▶ [What is needed]:
Check each statement against the excerpt on layer contact below, answering yes or no and quoting the exact words that decide it.
1. The equivalent problem is given for equal materials only.
2. A good MDR approximation for layers of slightly different thickness uses an equivalent curved layer.
3. Equation (25) is "exact" within the thin layer assumption for unbonded thin layers.

▶ [Excerpt]:
***
The condition of equal contact stiffness leads to the effective elastic modulus of the flat layer of the equivalent problem,

$$E^{*}=\frac{E}{2(1-{\nu }^2)}.$$

(24)

These relations are, of course, the well-known relations from the Hertzian contact theory of two curved bodies with $a/h\to 0$. Due to the more complicated dependency on Poisson’s ratio for the bonded layer, the equivalent problem is only given for equal materials. If the thickness of the layers differs slightly, a good MDR approximation is found for an equivalent flat layer with thickness

$$h^{*}=\frac{h_1+h_2}{2}.$$

(25)

For compressible bonded thin layers and unbonded thin layers, Equation (25) is "exact" within the thin layer assumption.
***
▶ [Listed entries]:
Simulation summary

wurtzite ZnO, Ag substitutional on Zn (AgZn), total spin moment of 1 μB in the 0 charge state and 0 μB in the -1 charge state | DD-r²SCAN + one-dimensional multiphonon theory with HSE06 coupling (remark: depends on where the coupling is taken; such values missed their lab check badly, and real capture can be far faster) | direct non-radiative multiphonon capture cross-section for electrons at room temperature, defect initially in charge state 0: 6.6e-19 cm²
orthorhombic Ta3N5, Ni substitutional on Ta (NiTa), 8f Wyckoff site, 6 N neighbours, mean distance 2.09 Å | DD-RSH-CAM (remark: a further charge may be stable; this method missed its lab check) | maximum stable charge state: 0.00 e | lowest thermodynamically stable charge state: -3 e
rhombohedral Sb2Te3 (space group R-3m), Sn substitutional on Te (SnTe), 6c Wyckoff site, 3 Sb neighbors, mean distance 3.00 Å | r²SCAN+rVV10 with HSE06 band edges (remark: a lower state may be missing; a further charge may be stable; this method missed its lab check) | maximum stable charge state: 0.00 e | lowest thermodynamically stable charge state: -2 e
rutile TiO2 with 3 Ti replaced by Ge in a supercell of 8 formula units, one quasi-random cell, stress-free, space group C2/m, the ideal rutile cell's axes a ≤ b | DFT-LDA (remark: the same calculation in r2SCAN+rVV10 missed its lab check; undoped rutile TiO2 comes out much too soft) | a-axis soft-mode frequency: 129 cm-1 | polar soft-mode frequency ωSM along b: 129 cm-1 | frequency of the c-polarised soft phonon: 220 cm-1 | soft-mode share of the a-axis lattice permittivity: 0.22 | soft-mode share of the b-axis lattice permittivity: 0.22 | soft-mode share of the c-axis lattice permittivity: 0.15
corundum (Al2O3), Si substitutional on Al (SiAl), charge -1, atom: Al with 6 O at 1.99 to 2.05 Å and 1 Si at 2.35 Å, 2.3 Å from the defect | r²SCAN | net Bader charge on Al in the ground state: 2.47 e | change in Al Bader charge relative to the perfect crystal: -0.04 e
amorphous InGaZnO4 (cooled at 270 K/ps), O atom (bonded to 2 In and 1 Ga; 3.95 Å from the defect) at interstitial H (charge -1; as H on metal; nearest metals Zn at 1.7 Å, In at 1.8 Å, Zn at 2.9 Å, Ga at 3.2 Å and In at 3.4 Å) | r²SCAN (remark: not checked against measurements; a learned potential made the glass; usually not the lowest form at this charge; includes a lasting rearrangement of the glass; without the cell's charged background, about 0.2 eV higher per unit of positive charge; with the core hole its sign may differ) | initial-state O 1s core-level binding energy shift relative to the O average in the defect-free film: 0.01 eV | O 1s binding energy shift without final-state effects, relative to the same atom in the absence of the defect: 0.04 eV
gas-phase ion-pair formation e⁻ + TeMe(SiH3) → TeMe⁻ + SiH3⁺ + e⁻ | ωB97M-V//ωB97X-D3(BJ) (remark: not checked against measurements) | Eth (thermochemical, 0 K): 8.94 eV
Ge grain-boundary diffusion in fcc Al along the Σ5 (210)[001] symmetric tilt boundary | GGA-PBEsol (remark: the same calculation in r2SCAN missed its lab check) | diffusion activation energy along [001], including any defect formation: 0.53 eV | diffusion activation energy along [1-20], including any defect formation: 0.85 eV | change in diffusion activation energy from bulk to boundary (direction of lowest activation energy): -0.76 eV | difference between grain-boundary and bulk activation energies plus segregation energy (lowest-barrier direction): -1.06 eV
HfO2 (space group Pca21), Ta on Hf's site, net spin 0 μB at charge -3 and 1 μB at charge -4 | DD-r²SCAN (remark: such barriers missed their lab check, and real ones can be far lower) | Eb,n (classical, CC diagram, q = -3 before capture): 0.00 eV | activation barrier for capture of an electron at charge -3, Marcus model: 0.01 eV
3C-SiC (F-43m) with P on 3.7% of the C sites (1.8×10²¹ cm⁻³), periodic array of neutral dopants, at the undoped r2SCAN lattice, no spin-orbit coupling | LAK on r²SCAN geometries (remark: not checked against measurements) | free-electron density normalized to the dopant density (n/N_dop): 1
reconstructed, initially bare β-Ga2O3(010) surface with 0.7 HCl/nm² adsorbed, 1.37 nm² surface cell | r²SCAN+rVV10 (remark: a rebuilt layer, which a real surface needn't reach; from a provisional projection) | avg. ICOHP (Ga–O back bonds, intact), before modification, surface Ga binding 1 added Cl: -5.03 eV | final-state average ICOHP of the unbroken back bonds to O of surface Ga atoms having 1 added Cl neighbours: -5.05 eV
a-SiO2 with a surface OH coverage of 4.1 per nm², reaction W(CO)6 → W(CO)5* + CO at a full inhibitor layer of (dimethylamino)trimethylsilane (bound by SiMe3(NMe2) + H* → SiC3H9* + C2H7N; 2.8 per nm²), less one molecule per cell,, lateral cell area 1.45 nm², under 10 Pa of gas | transition-state theory on r²SCAN+rVV10 (remark: not checked against measurements; one patch of a glass that a learned potential made; the slab has a lower form; with estimated vibrations) | log10 of the desorption rate constant of the gaseous product in s⁻¹ at 250 °C: 12.9 | log10 of the reaction probability per surface collision at 250 °C: -15.6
***
▶ [Written solution]:
1. Yes: "the equivalent problem is only given for equal materials"
2. No: "a good MDR approximation is found for an equivalent flat layer"
3. Yes: "For compressible bonded thin layers and unbonded thin layers, Equation (25) is "exact" within the thin layer assumption."